Plaintiffs' conclusory allegations about Moldow's "publishing" defamatory statements on his message board, without specifying what conduct amounted to publishing, and their general allegations about his "editing" some of the posts, without specifying what content he added if any, do not sufficiently allege the "circumstances" of publication to state a claim for defamation under New Jersey law. Because the CDA immunizes a large fraction of the activities that have traditionally been treated as "publishing" under libel law, Zeran v. America OnLine, 129 F.3d 327, 331-334 (4th Cir. 1997), that conclusory allegation is no longer sufficient to state a libel claim. Neither do these parts of the complaint specifically identify the defamatory words that Moldow is supposed to have "published" or "edited". Accordingly, these aspects of the complaint should be dismissed as well, although in these respects it may be appropriate for the Court to grant the plaintiffs leave to replead.
CONCLUSION
The Court should decline to enforce the subpoena to obtain identifying information about any defendant or other poster, regardless of whether that person is represented by counsel on this motion to quash, unless the plaintiffs have met the standards of Dendrite with respect to posts by that person. Moreover, the Court should dismiss the complaint against defendant Moldow.
Respectfully submitted,
_____________________________
Paul Alan Levy
David C. Vladeck
Public Citizen Litigation Group
1600 20th Street, N.W.
Washington, D.C. 20009
(202) 588-1000
____________________________
J.C. Salyer
American Civil Liberties Union
of New Jersey Foundation
35 Halsey Street, Suite 4B
Newark, New Jersey 07102
(973) 642-2086
Attorneys for amici curiae
October 10, 2001
1. The chilling effect of having to retain a lawyer and go to court simply to defend one's comments and remain anonymous has been mitigated somewhat in this case by the generous offer of Richard Ravin, Esquire to represent anonymous posters pro bono. But some of the posters may have had conflicts that prevented Mr. Ravin from representing them, and although his offer was posted on the Eye on Emerson web site, it is also possible that some posters never learned of the offer of representation; indeed, it is possible that some defendants are not even aware that they have been named if they have not revisited the site since this suit was filed. Moreover, we are arguing for a prophylactic rule requiring court scrutiny in all cases brought by public officials, because we cannot be certain that in every case a lawyer as generous as Mr. Ravin will be available.

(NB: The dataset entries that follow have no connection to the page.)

[r2SCAN meta-GGA] AgAuI2In2N2 in No. 5 (remark: doubtful: it includes the strain energy of another functional's geometry): excess enthalpy over a mechanical mixture of I212121 AgInNI and I212121 AuInNI = -6.968 meV per atom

Simulation summary

At the transition-state theory on rev-vdW-DF2//r2SCAN+rVV10 level, the reaction O-[C6H15Si]* + Ru(EtCp)2 → O-Ru(EtCp)* + [C6H15Si]EtCp (Ru(EtCp)2 = bis(ethylcyclopentadienyl)ruthenium) at a full inhibitor layer of butyl(dimethylamino)dimethylsilane (bound by SiMe2(nBu)(NMe2) + H* → SiC6H15* + C2H7N; 0.7 per nm²) on methylated a-SiO$_{2}$ representing SiOCH, with surface densities of 2.8 nm⁻² for Si-CH$_{3}$ and 1.4 nm⁻² for OH (in-plane cell area 1.45 nm², pressure of the gas 10 Pa) (remark: not checked against measurements; a higher saddle may lie on the way; from a constrained structure, not a true saddle; one patch of a glass that a learned potential made; the slab may have a lower form; with estimated vibrations) shows a log10(k/s⁻¹) from the adsorbed state at 250 °C of -21.2.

First-principles data

compound, case, method, remark, result
amorphous InGaZnO4, "O atom (bonded to 2 Ga and 2 Zn at 1.82 to 2.27 Å), defect-free, quenched sample 2", LAK on r2SCAN geometries, such values missed their lab check; a learned potential made the glass, quadrupole coupling C_Q of ¹⁷O 4.04 MHz
amorphous In-Ga oxide (In:Ga = 1:2), "O atom (bonded to 1 In and 3 Ga at 1.95 to 2.15 Å), defect-free, quenched sample 1", r2SCAN, such values missed their lab check; a learned potential made the glass, quadrupole coupling C_Q of ¹⁷O -1.60 MHz; field-gradient asymmetry η 0.77
amorphous In-Ga-Zn oxide (In:Ga:Zn = 4:2:3), "O atom (bonded to 1 In, 1 Ga and 1 Zn; 2.93 Å from the defect) at an O vacancy holding one H (charge -1; as H on metal; the missing O was bonded to 1 In, 1 Ga and 1 Zn; nearest metals Zn at 1.8 Å, In at 1.8 Å, In at 2.8 Å, In at 2.9 Å and Ga at 3.1 Å)", LAK on r2SCAN geometries, "such values missed their lab check; a learned potential made the glass; metals trap two of the electrons, and in HSE06 such forms are almost never as stable as charge +1", quadrupole coupling C_Q of ¹⁷O 5.58 MHz
amorphous phase of In-Ga-Zn-O with 2:1:1 cation stoichiometry, "O atom (bonded to 2 Ga and 1 Zn at 1.89 to 1.93 Å), defect-free, quenched sample 6", HSE06 on r2SCAN geometries, such values missed their lab check; a learned potential made the glass, quadrupole coupling C_Q of ¹⁷O 5.04 MHz
amorphous In2O3 (a-In2O3), "O atom (bonded to 3 In at 2.02 to 2.05 Å), defect-free, quenched sample 2", LAK on r2SCAN geometries, such values missed their lab check; a learned potential made the glass, quadrupole coupling C_Q of ¹⁷O 5.23 MHz
amorphous phase of In-Ga-Zn-O with 10:1:1 cation stoichiometry, "O atom (bonded to 3 In and 1 Ga at 1.99 to 2.16 Å), defect-free, quenched sample 2", r2SCAN with semicore states, such values missed their lab check; a learned potential made the glass, quadrupole coupling C_Q of ¹⁷O -1.91 MHz
In-Zn-O in the amorphous phase (In:Zn at. ratio 2:1), "O atom (bonded to 2 In and 1 Zn; 3.89 Å from the defect) at interstitial H (charge +1; as a hydroxyl; nearest metals In at 2.6 Å, Zn at 2.6 Å, In at 2.7 Å, In at 3.1 Å and In at 3.2 Å)", HSE06 on r2SCAN geometries, such values missed their lab check; a learned potential made the glass; includes a lasting rearrangement of the glass, quadrupole coupling C_Q of ¹⁷O 5.35 MHz
Ga-Zn-O in the amorphous phase (Ga:Zn at. ratio 1:1), "O atom (bonded to 3 Ga; 3.19 Å from the defect) at an O vacancy holding two H (charge +2; as one H on metal and a hydroxyl; the missing O was bonded to 2 Ga and 1 Zn; nearest metals Ga at 1.7 Å, Ga at 2.1 Å, Zn at 2.2 Å, Zn at 3.3 Å and Zn at 3.5 Å)", LAK on r2SCAN geometries, such values missed their lab check; a learned potential made the glass, quadrupole coupling C_Q of ¹⁷O 4.92 MHz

DFT results

PBEsol gives orthorhombic NbMo$_{2}$ (Cmcm) (remark: without LO-TO splitting) a maximum zone-center phonon frequency (no LO-TO splitting) of 264 cm-1.
rVV10 gives rhombohedral Mg$_{2}$Be$_{3}$S$_{2}$Se$_{3}$ (R3m) a calculated minimum vertical band gap of 2.558 eV.
HSE06+D3(BJ) gives HfZrSe2Te2 (P-3m1) (+1% biaxial strain in the (0001) plane) an atomic volume of 26.1 Å³/atom.
PBEsol gives MgNa2SnTe4 (I-4) a directional harmonic mean hole mass ⟨1/m$_{h}$*⟩⁻¹ of 0.467 m_0, a second-order elastic constant C$_{11}$ of 37.70 GPa, a second-order elastic constant C$_{12}$ of 19.40 GPa, a second-order elastic constant C$_{13}$ of 16.97 GPa and a second-order elastic constant C$_{33}$ of 12.16 GPa.
PET-OMat-S (machine-learned potential) gives tetragonal ZrAuAg$_{2}$ (I4/mmm) (remark: without LO-TO splitting) a maximum zone-center phonon frequency (no LO-TO splitting) of 178 cm-1.
MACE-MPA-0 (machine-learned potential) predicts that Hf3NiIr2Cu3Al3 (Imm2) has a compression modulus of 169 GPa.
HSE06 gives orthorhombic PdCu$_{3}$ (Pmm2) a mean density of states in a window of roughly ±0.2 eV centred on E$_{F}$ of 0.239 states/eV per atom and an average band velocity magnitude at E$_{F}$ of 9.034 10⁵ m/s.
HSE03 gives TaWSi2 (Amm2) (remark: without LO-TO splitting) a maximum zone-center phonon frequency (no LO-TO splitting) of 477 cm-1.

Calculated properties

The V_Se× defect (site 1 of 4) in W3MoSe8 in No. 187 (cell size N_atoms = 36) was studied in LDA, where its calculated largest energy gap near the Fermi level equals 0.615 eV and its calculated E_gap (HOMO-LUMO) equals 0.615 eV.

Within HSE06@PBE, the V_Cl× defect in strontium nitride chloride (Sr2NCl) in No. 166 (+1% biaxial strain in the (0001) plane, 28-atom supercell) is found to have a calculated largest energy gap near the Fermi level of 0.994 eV, a calculated E_gap (HOMO-LUMO) of 0.909 eV, a net μ_spin per cell of 1 μB and a maximum local spin moment of 0.013 μB.

Within r2SCAN0, Cu2InGaO4 in Pmma is found to have a calculated largest energy gap near the Fermi level of 2.895 eV and a calculated E_gap (HOMO-LUMO) of 2.895 eV.

Within revPBE, Cd2HgZnS4 in No. 156 is found to have a calculated largest energy gap near the Fermi level of 0.624 eV and a calculated E_gap (HOMO-LUMO) of 0.624 eV.

A neutral Se interstitial in MgAl2S2Se2 in I41md (28-atom cell) was studied in RPBE, where its calculated largest energy gap near the Fermi level equals 1.142 eV and its calculated E_gap (HOMO-LUMO) equals 1.142 eV.

Experimentally, undoped NaNO2 (Imm2) has an optical gap of 3.14 eV (single crystal, 298 K, approximate, optical absorption edge). The V_Na× defect in sodium nitrite (NaNO2) in No. 44 (cell size N_atoms = 32) was studied in r²SCAN, where its calculated largest energy gap near the Fermi level equals 1.516 eV and its calculated E_gap (HOMO-LUMO) equals 0.090 eV.

A nanosheet of Bi2Sb2S3Te3 was studied in HSEsol, where its calculated largest energy gap near the Fermi level equals 1.072 eV and its calculated E_gap (HOMO-LUMO) equals 1.072 eV.

Within r²SCAN, Si6Ge5C in Cm is found to have a calculated largest energy gap near the Fermi level of 0.350 eV and a calculated E_gap (HOMO-LUMO) of 0.350 eV.

MgZn5O6 in No. 146 was studied in rSCAN, where its calculated largest energy gap near the Fermi level equals 1.664 eV and its calculated E_gap (HOMO-LUMO) equals 1.664 eV.

In the lab, BiSI (Pnma) shows a band gap of 1.59 eV. Within r2SCAN+D3(BJ), demicheleite-(I) (bismuth sulfoiodide) is found to have a calculated largest energy gap near the Fermi level of 2.154 eV and a calculated E_gap (HOMO-LUMO) of 2.154 eV.

In7PAs6 in R3 was studied in HSEsol, where its calculated largest energy gap near the Fermi level equals 0.399 eV and its calculated E_gap (HOMO-LUMO) equals 0.399 eV.

In the lab, WSeS (P3m1) shows an optical gap of 1.9 eV (film, 1 layer, 0 K, photoluminescence). tungsten sulfoselenide (WSeS) in No. 187 was studied in PBEsol, where its calculated largest energy gap near the Fermi level equals 0.556 eV and its calculated E_gap (HOMO-LUMO) equals 0.556 eV.

The Sn_Pb× defect in Pb2TiSnO6 in No. 38 (cell size N_atoms = 30) was studied in HSE03, where its calculated largest energy gap near the Fermi level equals 2.493 eV and its calculated E_gap (HOMO-LUMO) equals 2.493 eV.

N substituting for C in CaC2-II in C2/c (6.25% N) was studied in BLYP, where its calculated largest energy gap near the Fermi level equals 1.805 eV and its calculated E_gap (HOMO-LUMO) equals 0.000 eV.

SnGe7SSe7 in No. 6 was studied in LDA, where its calculated largest energy gap near the Fermi level equals 0.575 eV and its calculated E_gap (HOMO-LUMO) equals 0.575 eV.

The P_O defect (next to 1 Si) in Mg4SnSiO8 in No. 216 (P doping level: 6.25%) was studied in PBE, where its calculated largest energy gap near the Fermi level equals 0.831 eV and its calculated E_gap (HOMO-LUMO) equals 0.000 eV.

2. In an unreported case, Batzel v. Smith, CV 00-9590 SVW (C.D. Cal. June 5, 2001), at 16-18, appeal pending, No. 01-56380 (9th Cir.), a judge summarily rejected a Section 230 brought against a musuem security director who had placed on his internet mailing list addressed to the issue of stolen art an accusation that the plaintiff had bragged about having a large number of pictures stolen by her Nazi ancestors, opining that the statute only protects "true internet service providers." This court did not analyze the language of the statute, or cite to any precedent for this distinction, and indeed it is not clear that this part of the opinion was necessary to the decision. In any event, we believe that this decision is erroneous.